Well, Paris Fashion Week for Fall-Winter '13-'14 closed yesterday and here are the last little dregs of some details I found interesting but not enough to post the entire collection...
Mugler showed a collection that was a tiny bit scary since it reminded me so much of the mean-spirited, Fascistic film "Starship Troopers." The insignia on the tops are a logo for "Mugl-air," a fictitious flying company, and they look sharp and serious. But no fashion editor or writer I have come across so far has had a thing to say about the big pink triangle, a symbol for the gay and lesbian community. And ya gotta love the pink bullet proof vest/parachute pack...
Speaking of parachute packs and airplanes, I liked the seat belt buckle that cinched waists on sport jackets and acted as toggles for coats at Dior. Just look at the mystical pyramid in a circle. Does the emblem have a metaphysical/alchemical meaning or is it a symbol of some future society?
Mugler and Dior conceptually segues nicely into the odd color straps spanning lapels at Raf Simons.
And speaking of future societies, Issey Miyake created some foiled rain wear that looks like it is straight out of "Fahrenheit 451."
Shifting gears to something more romantic, Vuitton showed some gorgeous pieces based on Bhutan silk brocade. Creative director Kim Jones went to the Himalayas to research this collection and the luxurious evening wear that resulted was certainly worth it.
Alexis Mabille showed a really cute detail in his collection: a string tie with tassels. (The artist in me thinks, "I could make that!" I can't cut patterns or sew, but I could put some tassels on the end of a string!)
Jean Paul Gaultier's show was cheeky, taking place in neon lined cubicles reminscent of pay-per-view strip booths. And indeed, each model came out and provocatively stripped down. The funny part is they were wearing classic men's wear patterns. Pin stripes have been everywhere at Paris Fashion Week and in Milano...

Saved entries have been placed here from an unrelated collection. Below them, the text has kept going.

melt-quenched amorphous Sn0.44In0.39La0.17Ox | ML-r²SCAN+rVV10 (remark: a learned potential made the glass) | density: 6.61 g/cm³
Y<sub>4</sub>CrOS<sub>6</sub>(120) surface (Pmn2<sub>1</sub>), from the bulk band edges | ML-HSE | ionization energy: 5.14 eV
InAlP (In fraction 0.625)/GaAs interface on Si<sub>0.25</sub>Ge<sub>0.75</sub>(001) | ML-HSE06 + spin-orbit coupling (remark: this method failed a lab check) | electron barrier from the first layer into the second: -0.24 eV
SiO<sub>2</sub> with a Tc<sub>3</sub>Pd metal gate | ML-r²SCAN (remark: a learned potential made the glass; this method failed a lab check) | effective work function: 4.33 eV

# ML estimates for real and hypothetical materials

We ran ML-r2SCAN+rVV10 with HSE06 band edges on SrMg₂N₂(101̄1) covered by Ag(111) (remark: this method failed a lab check) and found that its Φ_Bn is 2.02 eV.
{"compound": "MnGe3O8(100)", "space_group": "Cmmm", "system": "from the bulk band edges", "method": "ML-r²SCAN", "ionization energy [eV]": 8.2}
{"compound": "BaLi2GeSeS3", "space_group": "P-1", "method": "ML-r²SCAN", "static permittivity": 10}
{"compound": "Pd(001) on KMgF3(110) (cubic perovskite structure)", "method": "ML-r2SCAN+rVV10 with HSE06 band edges", "electron barrier [eV]": 4.0}
{"compound": "BTO(10-1)", "space_group": "C2/c", "method": "ML-r²SCAN", "ionization energy [eV]": 6.3}
{"compound": "potassium cadmium fluoride", "space_group": "Pm-3m", "method": "ML-r2SCAN+U", "hole mass [m_e]": 1.1}
{"compound": "C8H13CdCl2Br5O4", "space_group": "P1", "method": "ML-HSE", "predicted band gap [eV]": 5.0}
{"compound": "In0.3125Ga0.6875P/Si on GaAs(110)", "method": "ML-HSE06 with spin–orbit coupling", "remark": "this method failed a lab check", "hole barrier from the first layer into the second [eV]": -0.3}
{"compound": "RbTl4InSn4S8", "space_group": "P-1", "method": "ML-r2SCAN+rVV10", "mean lattice thermal conductivity with one isotope of each element at 300 K by the Boltzmann equation in r2SCAN [W/(m K)]": 0.5}
{"compound": "Sc12NbV2Ir15", "space_group": "P-1", "method": "ML-r²SCAN", "predicted band gap [eV]": 0.0}
{"compound": "YTi2P2(10-13)", "space_group": "P-3m1", "method": "ML-r²SCAN", "work function [eV]": 3.5}
{"compound": "scandium phosphate (100)/palladium(111) interface", "method": "ML-r2SCAN+rVV10 with HSE06 band edges", "electron barrier [eV]": 2.7}
{"compound": "1L-α-In2Se3 (octahedral indium down) in contact with palladium(100)", "method": "ML-r2SCAN+rVV10", "unrelaxed work of separation [J/m²]": 2.1}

Values estimated by a neural network for known or invented materials (not calculations).

| compound | functional | work of separation without relaxation [J/m²] |
|---|---|---|
| Y(0001) contact to single-layer ZrSe2 | ML-r²SCAN+rVV10 | 2.4 |
| monolayer h-BN on PtTe2 | ML-r²SCAN+rVV10 | 0.3 |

Predictions of a model fitted to DFT for real and hypothetical materials.

Calculations on migration of the Sr interstitial in Sr6Mg3TiSi2H4O17 (P-1) (ion charge: 2, path: the easiest) with ML-r2SCAN on a learned potential's paths yield a migration barrier of 0.83 eV.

# A fitted model's guesses

Calculations on tetragonal Cd₅TeSe₄ [I4̄m2, #119] with ML-r2SCANh yield an electronic permittivity of 6.33. Calculations on rhombohedral ZnPdF₆ [R3̄, #148] with ML-r²SCAN yield an electronic permittivity of 3.39. Calculations on LaCuW2O8 [P-1] with ML-r²SCAN yield an electronic permittivity by r2SCAN of 4.91. With ML-HSE06, we obtain for triclinic C₆H₆N₄O₄ [P1̄, #2] an electronic permittivity of 3.02. With ML-r²SCAN, we obtain for orthorhombic Ca₂TiS₄ [Pbam, #55] an electronic permittivity by r2SCAN of 7.81. With ML-HSE06, on the structure from r2SCAN+U, we obtain for cubic P₂SiO₄ [Fd3̄m, #227] an electronic permittivity of 3.12. With ML-HSE06, we obtain for monoclinic Cu(AlF₄)F [C2/c, #15] an electronic permittivity of 2.10. Calculations on full-Heusler Ba₂AuSb with ML-HSE06 yield an electronic permittivity of 15.0. With ML-r²SCAN, we obtain for hexagonal Y₃Lu₃InSbO₁₃ [P6₃, #173] an electronic permittivity by r2SCAN of 4.08. With ML-HSE06, we obtain for orthorhombic MgSrSe₂ [Pmn2₁, #31] an electronic permittivity of 4.60. With ML-r2SCANh, we obtain for orthorhombic CdGaAlGeAs₄ [I222, #23] an electronic permittivity of 10.9. With ML-r²SCAN, we obtain for monoclinic ZnGa₂SiO₆ [P2/m, #10] an electronic permittivity of 3.33.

Crystal  Space group  Case  Theory  Result
Fr1 Hf1 Li1 O4 Rb2  P-1  temperature: 300  ML-DFT (r2SCAN)  mean lattice thermal conductivity with one isotope of each element at 300 K by the Boltzmann equation in r2SCAN 0.64 W/(m K)
Ag₂BeSnS₄ (silver beryllium tin sulfide)  I-4  at 300 K  ML-DFT (r2SCAN)  isotopically pure lattice thermal conductivity 0.95 W/(m K)
LiErF₄ (lithium erbium fluoride)  P3  temperature: 300  ML-DFT (r2SCAN)  mean lattice thermal conductivity with one isotope of each element at 300 K by the Boltzmann equation in r2SCAN 3.4 W/(m K)
As1 Ca1 Li1 O4  Cmcm  temperature: 300  ML-DFT (r2SCAN)  mean lattice thermal conductivity with one isotope of each element at 300 K by the Boltzmann equation in r2SCAN 7.4 W/(m K)
Na3Sr4NpFe2O11  P-1  at 300 K  ML-r²SCAN+U  isotopically pure lattice thermal conductivity 2.10 W/(m K)
Ag2 Mg1 S4 Si1  I-42m  at 300 K  ML-DFT (r2SCAN)  isotopically pure lattice thermal conductivity 1.11 W/(m K)
Cu1 O12 Si4 Sm2  P-1  at 300 K  ML-DFT (r2SCAN)  isotopically pure lattice thermal conductivity 3.3 W/(m K)
Al3 As1 N8 Si1 Zn3  P-1  -  ML-DFT (r2SCAN)  mean lattice thermal conductivity with one isotope of each element at 300 K by the Boltzmann equation in r2SCAN 39 W/(m K)
C₁₄H₁₈Cl₃NO₂S  P2₁  -  ML-DFT (r2SCAN)  mean lattice thermal conductivity with one isotope of each element at 300 K by the Boltzmann equation in r2SCAN 1.02 W/(m K)
BaCl2  Pnma  at 300 K  ML-r²SCAN+rVV10  isotopically pure lattice thermal conductivity 1.02 W/(m K)
GaZnP₃ (gallium zinc phosphide)  Pnma  at 300 K  ML-DFT (r2SCAN)  isotopically pure lattice thermal conductivity 10.8 W/(m K)
HfSe3  P21/m  at 300 K  ML-DFT (r2SCAN)  isotopically pure lattice thermal conductivity 4.1 W/(m K)
Gd8 Si2 Te17  C2/m  at 300 K  ML-r²SCAN+rVV10  isotopically pure lattice thermal conductivity 0.83 W/(m K)
La₃InTe₆ (lanthanum indium telluride)  Cc  temperature: 300  ML-r²SCAN+rVV10  mean lattice thermal conductivity with one isotope of each element at 300 K by the Boltzmann equation in r2SCAN 0.89 W/(m K)
Fr₃MoF₆ (francium molybdenum fluoride)  Fm-3m  at 300 K  ML-r²SCAN+U  isotopically pure lattice thermal conductivity 0.75 W/(m K)
B2 S4 Sr1  P2₁/c  at 300 K  ML-r²SCAN+rVV10  isotopically pure lattice thermal conductivity 2.38 W/(m K)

Estimates, from a fitted model

For each compound: ML-estimated bandgap [eV]; ML-estimated shear modulus [GPa]; ML-estimated Debye temperature [K]; ML-estimated melting point [K]; ML-estimated coefficient of thermal conductivity [W m⁻¹ K⁻¹]
In$_{2}$Te$_{2.2}$Se$_{0.8}$: 1.11 12 161 1000 0.8
KAuSb0.05I4O11.95: 2.61 15 207 660 1.1
BiOBr$_{0.65}$I$_{0.35}$: 1.93 22 159 920 0.9
Rb$_{2}$BaTa$_{0.82}$Nb$_{1.18}$Se$_{11}$: 1.42 11 160 1000 0.51
Ag2 Ge1 S2 Se2 Sr1: 1.59 17 193 1100 0.50
B4 Ba2 Cd2 O10: 3.96 26 313 1400 2.4
Al4 Ba6 Bi14 O33: 2.76 32 259 1300 1.0
BaZr$_{0.91}$Y$_{0.09}$O$_{2.95}$: 4.94 90 524 2700 4.1
B3 Ge4 O16 Rb1 Sb2: 4.25 31 361 1100 1.8
Cs1 Er1 Ni1 S3 (space group Cmcm): 1.44 20 215 1600 1.2
Gd$_{0.8}$Sm$_{0.2}$ScO$_{3}$: 5.72 90 516 2400 2.3
La$_{0.5}$Bi$_{1.5}$S$_{3}$: 0.95 24 218 1300 0.64
GaAs$_{0.98}$P$_{0.02}$: 1.43 47 347 1400 22
Rb2MgGe3Se8 (space group P212121): 2.15 11 172 850 0.67
Bi1 Cs1 Se4 Sn1: 1.23 10 139 910 0.43
Dy1 Nd1 O8 V2: 3.53 47 398 2000 6.0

Crystal  Symmetry  Functional  Result
CoAl(110) (Pm-3m) on top of Ag2BaSnSe4(001) (I222)  -  ML-r2SCAN+rVV10  shortest interfacial contact distance 2.3 angstrom
Sc6In3Al  Cmmm  ML-r2SCAN meta-GGA  fraction of incident sunlight absorbed by an opaque specimen 44 %
BaGa4Se7  Pmn21  ML-r2SCAN+rVV10  volume per atom 26 Å³/atom
copper tungsten selenide  P-42m  ML-r2SCAN+rVV10  vibrational free energy at 298 K -31 meV/atom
Within ML-r2SCAN+rVV10, the Nb$_2$C(100)/BiTaO$_4$(100) interface (remark: this method failed a lab check) is found to have a work of separation per unit area of 3.19 J m⁻².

And finally, Junya Watanabe usually incorporates some kind of work wear or a theme of the laborer into his collections. This time he took us back to immigrants on the Lower East Side of New York, and to the Great Depression with men proudly wearing patched jackets and pants, cobbled together from other threadbare pieces. And aren't we all living through the Second Great Depression... Watanabe seems to be saying that times may be tough, but we still have our dignity.